Tuesday, November 25, 2008

Why hijack a plane when you can seize a supertanker?


SINGAPORE (Reuters) – When pirates armed with little more than AK-47s and rope ladders seized a supertanker last week, they showed how simple it is to storm a ship -- a vulnerability that al Qaeda could exploit to attack the global economy.


Security analysts say the ease with which Somali pirates have captured a huge range of vessels illustrates how much more at risk global shipping is to terrorist attack than the airline industry, which massively improved security after September 2001.


Al Qaeda has launched or planned several seaborne attacks in the past decade -- notably the suicide bombing of the USS Cole in 2000, which killed 17 American sailors, and a similar attack two years later on the French supertanker Limburg, which killed one crewman and spilled 90,000 barrels of oil into the Gulf of Aden.


"There had been an argument that terrorist groups don't have the nautical skills required to capture a ship. But the Somali experience shows you don't need a high degree of skills," said Ian Storey, a fellow at Singapore's Institute of Southeast Asian Studies and an expert on piracy. "It shows how easy it can be."


It's a lesson al Qaeda had already learned.
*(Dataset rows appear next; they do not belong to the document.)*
# Neural-network predictions (not calculations)

- amorphous SiO2/HfO2 with an oxide layer of 50% Ba and 50% Rb: ML-DFT (r2SCAN) (remark: a learned potential made the glass; this method failed a lab check; the HfO2 is largely crystalline) ΔV_T -1.798 V
- a-SiO2/a-HfO2 heterostructure with a ternary oxide interlayer of 50 cation% La and 50 cation% Na: ML-DFT (r2SCAN) (remark: a learned potential made the glass; this method failed a lab check; the HfO2 is largely crystalline) ΔV_T -1.200 V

Surrogate-model predictions for possibly hypothetical materials (not calculations).

FeNi3Ge2SO11 in No. 163 by ML-r²SCAN+U and HSE06 -> static relative permittivity 10.6
Ca2Se3O8 in No. 2 by ML-r²SCAN+U and HSE06 -> static relative permittivity 8.1
Lu2HfAlZnBO9 in No. 8 by ML-r²SCAN+rVV10 -> static relative permittivity 13.7
InAl3P4 in P-43m by ML-r²SCAN -> static relative permittivity 10.3
MnCrF6·5H2O in No. 5 by ML-PBEsol+U -> static relative permittivity 6.01
La2(N3)NF2 in C2/m by ML-r²SCANh -> static relative permittivity 10.5
CaMnO2 in No. 166 by ML-r²SCAN, with HSE06's ε∞ -> static relative permittivity 19.1
NaSi11N15 in No. 159 by ML-r²SCAN -> static relative permittivity 8.4
Ba3Ta6Zr4O26 in No. 33 by ML-r²SCAN -> static relative permittivity 51.6
K4Li8La3InS3O21 in No. 2 by ML-r²SCAN and HSE06 -> static relative permittivity 11.9
Sr3HgRuS6 in No. 167 by ML-r²SCAN+U and HSE06 -> static relative permittivity 15.1
perovskite TlCoF3 by ML-r²SCAN+U, with HSE06's ε∞ -> static relative permittivity 15.2
ZnWSiN4 in No. 33 by ML-r²SCAN -> static relative permittivity 10.6
PbTi2Se6 in No. 2 by ML-r²SCAN -> static relative permittivity 38.7
Li4Sb2O7 in No. 2 by ML-r²SCAN -> static relative permittivity 11.2
ordered Si0.4Sn0.6Te2 in No. 130 by ML-r²SCAN and PBEsol -> static relative permittivity 21.9
C30H30O4 in No. 2 by ML-r²SCAN -> static relative permittivity 3.90
K5Tl3Re3H6Se12 in No. 2 by ML-r²SCAN -> static relative permittivity 10.2
OsBeSi in Pmn21 by ML-r²SCAN -> static relative permittivity 31.7
LaBiSb3As3O18 in No. 14 by ML-PBEsol -> static relative permittivity 15.7
LaLuSnO5 in No. 5 by ML-r²SCAN+U, with HSE06's ε∞ -> static relative permittivity 15.1
AgZrTeO6 in No. 15 by ML-r²SCAN -> static relative permittivity 14.9
Li2RbGaAs2 in No. 72 by ML-r²SCAN and r²SCAN+rVV10 -> static relative permittivity 12.3
RbC4N5 in P21/c by ML-r²SCAN -> static relative permittivity 3.99
C6H8AgBrN2 in No. 14 by ML-r²SCAN -> static relative permittivity 4.71
NaYHg2Ti4O12 in No. 146 by ML-r²SCANh -> static relative permittivity 83
SnGeTe2 in C2 by ML-r²SCAN+U and PBEsol+U -> static relative permittivity 80
PmSmMgSiO6 in No. 4 by ML-r²SCAN and HSE06 -> static relative permittivity 17.4
Ho2CdS4 in Pnma by ML-r²SCAN -> static relative permittivity 13.6
Li8RuO6 in No. 59 by ML-r²SCAN -> static relative permittivity 9.8
Cu2CdSiTe4 in No. 121 by ML-HSE06 -> static relative permittivity 11.0
Ba2SrS3 in No. 114 by ML-r²SCAN and r²SCAN+rVV10 -> static relative permittivity 12.2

After the Limburg bombing it issued a statement boasting that a major vessel had been crippled by a low-tech attack:


"If a boat which didn't even cost $1,000 managed to devastate an oil tanker ... imagine the extent of the danger that threatens the West's commercial lifeline, which is petroleum."
Peter Chalk, a terrorism-risk analyst at the Rand Corporation think tank, said in a report on piracy and terrorism in June that "there has been a modest yet highly discernable spike in high-profile terrorist incidents at sea over the past six years."